Tuesday October 2nd, 9:15 am – Room: Salle Sophie Germain
Speaker: Keita Teranishi, Sandia National Laboratories, California
Keita Teranishi received the BS and MS degrees from the University of Tennessee, Knoxville, in 1998 and 2000, respectively, and the PhD degree from Penn State University, in 2004. He is principal member of technical staff with Sandia National Laboratories.
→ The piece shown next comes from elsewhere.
["Si", 0.8333, 0.5, 0.3989], ["Si", 0.0, 0.8333, 0.3989], ["Si", 0.0, 0.3333, 0.3989], ["C", 1.0, 0.5, 0.3864], ["C", 0.1667, 0.8333, 0.3864], ["C", 0.0, 0.0, 0.3864], ["C", 0.1667, 0.3333, 0.3864], ["C", 0.3333, 0.6667, 0.3864], ["C", 0.3333, 0.1667, 0.3864], ["C", 0.5, 0.5, 0.3864], ["C", 0.6667, 0.8333, 0.3864], ["C", 0.5, 1.0, 0.3864], ["C", 0.6667, 0.3333, 0.3864], ["C", 0.8333, 0.6667, 0.3864], ["C", 0.8333, 0.1667, 0.3864], ["Si", 1.0, 0.5, 0.3483], ["Si", 0.1667, 0.8333, 0.3483], ["Si", 0.0, 0.0, 0.3483], ["Si", 0.1667, 0.3333, 0.3483], ["Si", 0.3333, 0.6667, 0.3483], ["Si", 0.3333, 0.1667, 0.3483], ["Si", 0.5, 0.5, 0.3483], ["Si", 0.6667, 0.8333, 0.3483], ["Si", 0.5, 1.0, 0.3483], ["Si", 0.6667, 0.3333, 0.3483], ["Si", 0.8333, 0.6667, 0.3483], ["Si", 0.8333, 0.1667, 0.3483], ["C", 0.1667, 0.6667, 0.3357], ["C", 0.3333, 0.0, 0.3357], ["C", 0.1667, 0.1667, 0.3357], ["C", 0.3333, 0.5, 0.3357], ["C", 0.5, 0.8333, 0.3357], ["C", 0.5, 0.3333, 0.3357], ["C", 0.6667, 0.6667, 0.3357], ["C", 0.8333, 0.0, 0.3357], ["C", 0.6667, 0.1667, 0.3357], ["C", 0.8333, 0.5, 0.3357], ["C", 0.0, 0.8333, 0.3357], ["C", 0.0, 0.3333, 0.3357], ["H", 0.1667, 0.6667, 0.3142], ["H", 0.3333, 0.0, 0.3142], ["H", 0.1667, 0.1667, 0.3142], ["H", 0.3333, 0.5, 0.3142], ["H", 0.5, 0.8333, 0.3142], ["H", 0.5, 0.3333, 0.3142], ["H", 0.6667, 0.6667, 0.3142], ["H", 0.8333, 0.0, 0.3142], ["H", 0.6667, 0.1667, 0.3142], ["H", 0.8333, 0.5, 0.3142], ["H", 0.0, 0.8333, 0.3142], ["H", 0.0, 0.3333, 0.3142], ["Si", 0.0018, 0.5034, 0.9992], ["Si", 0.1707, 0.8388, 0.9989], ["Si", 0.004, 0.0059, 0.0009], ["Si", 0.1671, 0.3389, 0.9986], ["Si", 0.334, 0.6697, 0.9994], ["Si", 0.3367, 0.1717, 0.9999], ["Si", 0.5009, 0.5027, 0.9992], ["Si", 0.6683, 0.8336, 0.9995], ["Si", 0.5063, 0.0032, 0.999], ["Si", 0.6677, 0.335, 0.0003], ["Si", 0.8396, 0.6737, 0.0004], ["Si", 0.8348, 0.166, 0.0005], ["C", 0.1672, 0.6696, 0.0119], ["C", 0.3376, 0.0039, 0.0118], ["C", 0.1703, 0.1732, 0.0125], ["C", 0.3354, 0.5029, 0.0122], ["C", 0.5023, 0.8348, 0.0122], ["C", 0.5025, 0.3374, 0.0124], ["C", 0.6687, 0.6677, 0.0121], ["C", 0.8336, 0.9996, 0.0129], ["C", 0.6693, 0.1701, 0.013], ["C", 0.8355, 0.5034, 0.0122], ["C", 0.0043, 0.8378, 0.0131], ["C", 0.001, 0.3366, 0.0122], ["Si", 0.1666, 0.6671, 0.0502], ["Si", 0.334, 0.0005, 0.0501], ["Si", 0.1674, 0.1682, 0.0504], ["Si", 0.3337, 0.5003, 0.0502], ["Si", 0.5004, 0.8336, 0.0503], ["Si", 0.5002, 0.334, 0.0505], ["Si", 0.6667, 0.6668, 0.0504], ["Si", 0.833, 0.9996, 0.0507], ["Si", 0.6668, 0.1672, 0.0506], ["Si", 0.8339, 0.5005, 0.0505], ["Si", 0.0009, 0.834, 0.0507], ["Si", 0.0004, 0.3342, 0.0503], ["C", 0.1667, 0.5, 0.0631], ["C", 0.3333, 0.8333, 0.0631], ["C", 0.1667, 1.0, 0.0631], ["C", 0.3333, 0.3333, 0.0631], ["C", 0.5, 0.6667, 0.0631], ["C", 0.5, 0.1667, 0.0631], ["C", 0.6667, 0.5, 0.0631], ["C", 0.8333, 0.8333, 0.0631], ["C", 0.6667, 1.0, 0.0631], ["C", 0.8333, 0.3333, 0.0631], ["C", 0.0, 0.6667, 0.0631], ["C", 0.0, 0.1667, 0.0631], ["Si", 0.1667, 0.5, 0.1012], ["Si", 0.3333, 0.8333, 0.1012], ["Si", 0.1667, 1.0, 0.1012], ["Si", 0.3333, 0.3333, 0.1012], ["Si", 0.5, 0.6667, 0.1012], ["Si", 0.5, 0.1667, 0.1012], ["Si", 0.6667, 0.5, 0.1012], ["Si", 0.8333, 0.8333, 0.1012], ["Si", 0.6667, 1.0, 0.1012], ["Si", 0.8333, 0.3333, 0.1012], ["Si", 0.0, 0.6667, 0.1012], ["Si", 0.0, 0.1667, 0.1012], ["C", 0.1667, 0.6667, 0.1139], ["C", 0.3333, 0.0, 0.1139], ["C", 0.1667, 0.1667, 0.1139], ["C", 0.3333, 0.5, 0.1139], ["C", 0.5, 0.8333, 0.1139], ["C", 0.5, 0.3333, 0.1139], ["C", 0.6667, 0.6667, 0.1139], ["C", 0.8333, 0.0, 0.1139], ["C", 0.6667, 0.1667, 0.1139], ["C", 0.8333, 0.5, 0.1139], ["C", 0.0,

Title: Scalable, Efficient Fault Tolerance in Asynchronous Many Task (AMT) Programming Models
Abstract: With growing scale and complexity of computational systems, HPC applications are increasingly susceptible to a wide variety of hardware and software faults. Accordingly, applications are ill-equipped to deal with the full spectrum of possible faults and often their response, particularly in synchronous programming models, is disproportionate to fault rate. Alternatively, Local Failure Local Recovery (LFLR), is based on the notion that a fault recovery that is localized around their occurrence is more scalable and efficient than a bulk response. LFLR is more amenable with an asynchronous programming model as opposed to synchronous ones. In this study, we demonstrate the efficiency and scalability of task-based fault recovery methodologies: task-replication and task-replay in an exemplar AMT runtime, Habanero-C++. The data/task semantics and API in Habanero were augmented to include functionality for the recovery techniques in a manner that incurs negligible overhead. Three representative mini-applications were implemented in Habanero to study the performance overhead of the recovery strategies at varying fault rates: 1-D explicit stencil, 3-D explicit stencil and sparse-matrix vector multiplication. Experiments with the three applications show that, with an efficient load balancing strategy, the additional cost incurred due to fault recovery (additional tasks) is proportional to rate of failed tasks.